In what ways do foreign lands threaten or affirm the traveller's sense of identity?.
An identity is something that determines an individual character, often representing "who" and "what" that individual stands for. It is often the case that many aspects of life make up your identity, those including; religion, cultural beliefs and the society in which we live in, all of which contribute towards are own individual perception of life. In this essay my main prerogative is to establish how those foreign lands within the chosen texts, affect the views and attitudes of the travellers persona and if so, how it changes their lives and their understanding of their own original upbringing. If this is the case I also aim to establish how those foreign lands interpret change and if so, do they threaten the traveller's identity or do they merely enforce the traveller's original values and beliefs.
Throughout the novel "Gulliver's Travels", Swift challenges the contemporary values of human nature, using the many visited lands and those creatures within them, to represent every single corner of human progression and the forever changing views in human belief. For example, Swift uses the land of "Laputa" to question the impracticality of human experimentation. He asks why humanity can never get things correct and that when everything in society is inverted, failure is inevitable. .
"He had been eight years upon a project for extracting sun-beams out of cucumbers, which were to be put into vials hermetically sealed" (Page 196, Paragraph 3).

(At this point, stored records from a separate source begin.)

(10-10)-oriented Ti2InC MAX phase surface
functional: r²SCAN
surface energy: 1.87 J/m²

SrCu2Ge2O7 (Pnma)
functional: r2SCAN+U
shear modulus: 38.5 GPa
Young's modulus: 100 GPa

W6Fe7 μ phase
functional: r²SCAN
energy of formation: 0.13 eV per atom

AlSi7C8 (F-43m)
functional: r²SCAN
bulk modulus: 216 GPa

Simulation summary

| Formula | Case | Method | Remark | Gain of s electrons in the atom's sphere (relative to the same atom without the defect) |
|---|---|---|---|---|
| InGaZnO4 with an amorphous structure | Zn atom (with a share of the trapped electrons; neighbours O at 2.03, 2.04 and 2.13 Å; nearest metal Ga at 2.56 Å; 1.8 Å from the defect) at an O vacancy (charge 0; the missing O was bonded to 1 In, 1 Ga and 1 Zn; nearest metals Ga at 1.7 Å, Zn at 1.8 Å, In at 2.4 Å, Zn at 3.2 Å and In at 3.4 Å) | r2SCAN | a learned potential made the glass | 0.06 |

DFT results

| crystal | symmetry | method | remark | bulk modulus B0 [GPa] |
|---|---|---|---|---|
| Pt₄RuCr | No. 38 | PET-OMat-S (machine-learned potential) | - | 221 |
| SrBa₂STeSe | No. 6 | SevenNet-0 (machine-learned potential) | - | 36 |
| BiCu₂Ba₂S₅ | No. 12 | PET-MAD-S 1.6 (machine-learned potential) | - | 51 |
| In₃Zr₅ | No. 69 | PET-OMAD-S (machine-learned potential) | doubtful: it relaxed to a cell whose proportions differ from the given one's by over 8% | 90 |
| Rh₄Ta | No. 139 | r2SCAN meta-GGA | - | 262 |
| BiFr₂F₆ | No. 164 | PET-MAD-S 1.6 (machine-learned potential) | - | 55 |
| Cd₂Zn₂Pd₄PtNi₃Sc₄ | No. 42 | MACE-MPA-0 (machine-learned potential) | - | 112 |
| Pt₃Co | No. 47 | PET-OMat-S (machine-learned potential) | - | 213 |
[DFT (PBE)] O3 Te1 (Pnma, No. 62): atomic volume = 12.4 Å³/atom [expt.: O3 Te1 (R-3c): volume = 11.35 Å³/atom (diffraction)]
[DFT-LDA] TiGe2O6 (C2): atomic volume = 14.0 Å³/atom
[r2SCAN meta-GGA] Ge1 Ni1 Pt3 Si3 (Pm, No. 6): atomic volume = 14.7 Å³/atom
[SevenNet-l3i5 (machine-learned potential)] Co2NiSi6 (Immm): atomic volume = 12.9 Å³/atom
[DFT (PBEsol)] B2 MgAg (Pm-3m, No. 221): atomic volume = 17.7 Å³/atom [expt.: volume = 17.64 Å³/atom (diffraction)]
[DFT (PBE)] D03-type AlV3: atomic volume = 13.9 Å³/atom
[PET-MAD-S 1.6 (machine-learned potential)] Al1 As4 Ga7 Sb4 (Pm, No. 6): atomic volume = 25.8 Å³/atom
[PET-MAD-S 1.6 (machine-learned potential)] Al6 As2 Ga1 In1 P6 (Cm, No. 8): atomic volume = 21.7 Å³/atom
[r2SCAN meta-GGA] C4 Si5 Sn3 (Pm, No. 6): atomic volume = 16.1 Å³/atom
[PET-OMAD-S (machine-learned potential)] As1 In2 N1 (R3m, No. 160): atomic volume = 21.3 Å³/atom
[PET-MAD-S 1.6+D3(BJ) (machine-learned potential)] Mo1 S1 Te1 (Cm, No. 8): atomic volume = 21.8 Å³/atom
[r2SCAN meta-GGA] Ni3 Pd1 Pt2 Si3 (Amm2, No. 38): atomic volume = 13.0 Å³/atom
[MACE-MPA-0 (machine-learned potential)] Ge1 Li1 Tl1 (P63mc, No. 186): atomic volume = 23.0 Å³/atom
[DFT (PBEsol)] C2 Ge5 Si3 (R3m, No. 160): atomic volume = 17.3 Å³/atom
[PET-OMat-S (machine-learned potential)] Pb4 S1 Se2 Te1 (Pmmm, No. 47): atomic volume = 30.6 Å³/atom
[DFT (PBEsol)] Ag1 Cl3 Li2 (Immm, No. 71): atomic volume = 18.0 Å³/atom
[MACE-MPA-0 (machine-learned potential)] In6SbAs5 (P31m): atomic volume = 30.7 Å³/atom
[BLYP+D3(BJ)] Zn5Se4Te (I-4m2): atomic volume = 24.2 Å³/atom
[PET-OMat-S (machine-learned potential)] orthorhombic MgSiN2: atomic volume = 10.9 Å³/atom
[PET-MAD-S 1.6+D3(BJ) (machine-learned potential)] InGaAl2O6 (P-3m1): atomic volume = 10.1 Å³/atom
[DFT-LDA] Li2 Nb1 O6 Ta1 (R3, No. 146): atomic volume = 10.2 Å³/atom
[DFT (PBE)] A15 Nb3Ge (Pm-3n, No. 223): atomic volume = 17.2 Å³/atom [expt.: volume = 17.25 Å³/atom (diffraction)]
[DFT (PBE)] Mg8 S6 Se1 Te1 (Pm, No. 6): atomic volume = 24.7 Å³/atom
[AM05] Pb1 Se4 Sn3 (Pm-3m, No. 221): atomic volume = 27.0 Å³/atom
[DFT (PBEsol)] Tl3GeF7 (P4/mbm): atomic volume = 17.0 Å³/atom
[DFT (PBEsol)] zinc-blende InP (F-43m): atomic volume = 25.4 Å³/atom [expt.: volume = 25.41 Å³/atom (diffraction)]
[DFT (PBE)] Cs2 Te3 (Cmc21, No. 36): atomic volume = 47.4 Å³/atom
[DFT (PBEsol)] C1 Si1 (P63/mmc, No. 194): atomic volume = 8.4 Å³/atom [expt.: C1 Si1 (R3m): volume = 10.33 Å³/atom (diffraction)]
[PET-OMat-S+D3(BJ) (machine-learned potential)] Zn3CdCl8 (R-3m): atomic volume = 22.3 Å³/atom
[PET-OMat-S (machine-learned potential)] Al2 As1 Ga1 In1 P3 (Cm, No. 8): atomic volume = 22.8 Å³/atom
[r2SCAN meta-GGA] hcp Zn (P63/mmc): atomic volume = 14.2 Å³/atom [expt.: volume = 15.21 Å³/atom (diffraction)]
[PET-OMAD-S (machine-learned potential)] Sr6N2BiSb (Fm-3m): atomic volume = 27.3 Å³/atom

Calculated properties

| formula | symmetry | theory | real permittivity ε′ at 633 nm | imaginary permittivity ε″ at 633 nm |
|---|---|---|---|---|
| YInSn2 | I4/mmm | r2SCAN | -16 | 42 |
| Sr$_{3}$In$_{2}$ | C2/c | r2SCAN | -5.4 | 11 |
| Ga5Al4 | I4/mmm | r2SCAN | -63 | 21 |
| Sc$_{2}$Pd$_{3}$Ge$_{2}$ | C2/m | r2SCAN | 1.9 | 20 |
| ScNiP | P2$_{1}$/m | r2SCAN | 8.7 | 21 |
| TmNi2Si2 | I4/mmm | r2SCAN | -2.2 | 9.8 |
| EuCo$_{2}$Ga$_{3}$ | Cmcm | r2SCAN | 3.8 | 20 |
| YZrP | I4/mmm | r2SCAN | 1.2 | 14 |
| Y$_{3}$In$_{2}$Al | Cmmm | r2SCAN | -3.8 | 27 |
| RbAu$_{4}$Ga$_{4}$ | I4/m | r2SCAN | 2.1 | 32 |
| NaLaCo$_{4}$P$_{4}$ | P4/mmm | r2SCAN | 1.7 | 15 |
| SrNiRhSn$_{2}$ | P4/nmm | r2SCAN | -5.9 | 13 |
| Cr$_{2}$B$_{3}$ | Cmcm | r2SCAN | -0.31 | 23 |
| ordered SnTe$_{0.8}$Se$_{0.2}$ | I4/mmm | r2SCAN+rVV10 | -20 | 54 |
| Sc$_{5}$Ni$_{4}$Au | P4/mmm | r2SCAN | -1.0 | 6.4 |
| ScRu$_{5}$Al$_{4}$ | P4/mmm | r2SCAN | -3.1 | 5.0 |
| Hf3Nb3Sn2 | R32 | r2SCAN | 0.48 | 22 |
| La$_{8}$AuZn$_{2}$ | C2/m | r2SCAN | -13 | 24 |
| Ti2TaRh3 | P4/mmm | r2SCAN | 2.3 | 24 |
| SrPtP$_{2}$ | Cmcm | r2SCAN | 8.6 | 11 |
| LaPd$_{2}$P$_{2}$ | P4/nmm | r2SCAN | 3.2 | 11 |
| La$_{6}$Ag$_{2}$Au | P-3m1 | r2SCAN | -12 | 19 |
| MgRhSi | P4/nmm | r2SCAN | -1.7 | 16 |
| Ni$_{2}$Sb$_{3}$Te | Pm | r2SCAN | 2.0 | 31 |
| La$_{2}$Ni$_{4}$SnSb$_{3}$ | P-4m2 | r2SCAN | 1.4 | 15 |
| SrHgSn | P6$_{3}$mc | r2SCAN | -3.3 | 43 |
| Pd$_{3}$Ag | I4/mmm | r2SCAN | -11 | 19 |
| Sc2GaB2 | Cmmm | r2SCAN | 5.3 | 13 |
| ScTiN2 | P4/mmm | r2SCAN | 1.2 | 2.8 |
| TaAu$_{5}$ | C2/m | r2SCAN | -5.2 | 20 |
| Sr2Ag4SnSb3 | P-4m2 | r2SCAN+rVV10 | 6.8 | 11 |
| Sc$_{3}$Pd | Pnma | r2SCAN | -2.9 | 19 |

## cubic AgLaSrGe in No. 216
LAK results
remark: doubtful
density of states within about 0.2 eV of the Fermi energy: 0.395 states/eV per atom
mean magnitude of the group velocity on the Fermi surface: 3.622 10⁵ m/s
Calculated properties

Li2CdGeS2Se2 in C2 was studied in MS-PBEl, where its energy of formation equals -0.82 eV/atom.
Ru3Co2Al5 in P4/mmm was studied in HSE, where its energy of formation equals -0.68 eV/atom.
Within r²SCAN, Ga2Se2S in Cm is found to have an energy of formation of -0.73 eV/atom.
MoSi4C5 in P3m1 was studied in r2SCAN+SOC, where its energy of formation equals -0.09 eV/atom.
BiSb3P4Te4 in P1 was studied in r2SCAN+D4 (remark: doubtful: it includes the strain energy of another functional's geometry), where its energy of formation equals 0.10 eV/atom.
Within GGA-PBEsol, LiPbNO in R3m is found to have an energy of formation of -0.45 eV/atom.
Within PET-OMat-S (machine-learned potential), Ru5Ni in P4/mmm is found to have an energy of formation of 0.13 eV/atom.
Within r²SCAN, NaBe4Sb3 in R-3m is found to have an energy of formation of 0.07 eV/atom.
Rb2SBr4 in I4/mmm was studied in r2SCAN+SOC, where its energy of formation equals -1.23 eV/atom.
Ca2Mn4PbGe3 in Amm2 was studied in LDA (remark: doubtful: it includes the strain energy of another functional's geometry), where its energy of formation equals -0.16 eV/atom.
Within r²SCAN, BeCd2S3 in Cmc21 is found to have an energy of formation of -0.94 eV/atom.
Y3Sc2InN6 in C2/m was studied in r2SCAN+SOC (remark: doubtful: it includes the strain energy of another functional's geometry), where its energy of formation equals -1.64 eV/atom.
Within GGA-PBEsol, InTl2 in I4/mmm is found to have an energy of formation of 0.01 eV/atom.
PbSnTe2 in R-3m was studied in HSE, where its energy of formation equals -0.37 eV/atom.
Within HSE, Sc3Pt2Ga in P4/mmm is found to have an energy of formation of -1.16 eV/atom.
Cu2ZnO4 in I4_1/amd was studied in GGA-PBEsol, where its energy of formation equals -0.76 eV/atom.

crystal	symmetry	case	theory	remark	result
sinoite (Si₂N₂O)	-	(010) biaxial strain, ε_∥ = +2.4%, ε_⊥ = 0	PBEsol	-	calculated E_g^dir 4.465 eV
Sn₂Si₅	R3m, rhombohedral	-	GFN1-xTB (tight binding)	-	atomic volume 24 Å^3/atom
ordered K₁.₅Na₀.₅TeO₃	P-3, trigonal	-	PBE+D3(BJ)	-	electron band mass 1.19 mₑ
CdPtH₆	R-3, rhombohedral	-	LDA	-	atomic volume 9 Å^3/atom
Fe₂Co₃O₅	C2/m, monoclinic	-	PBE+U	-	highest spin magnetic moment among all atomic sites 3.770 Bohr magnetons
Cr₃Ru₃P₂	Pm, monoclinic	-	PBEsol	-	mean first-shell distance ⟨R⟩ for the Cr site 2.602 Å
HfMoN₂	P-3m1, trigonal	-	PET-OMat-S (machine-learned potential)	without LO-TO splitting	highest Γ-point phonon frequency 509 cm-1
AlGa₅Se₆	-	free-standing 2D crystal	PBE	without LO-TO splitting	highest Γ-point phonon frequency 380 cm-1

Computed values

monoclinic CuAgN2C2O2 [C2/m]
functional: rVV10
directional harmonic mean hole mass ⟨1/mh*⟩⁻¹: 0.997 mₑ
VRH shear modulus G: 8.25 GPa
Hill-averaged Young's modulus: 22.23 GPa
highest Γ-point phonon frequency of the simulation cell: 2101 1/cm
Poisson's ratio νH in the Hill approximation: 0.347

Gulliver perceives this task as pointless due to the fact that it contradicts all scientific knowledge from the society in which he reforms to. To Gulliver this experiment is pointless as it involves lots of effort and produces very little results, which can be interpreted as the "impossible trial". Swift's intentions are quite clear. His aim is to ridicule human development and to mock science, suggesting that people lack "common sense" and "reason".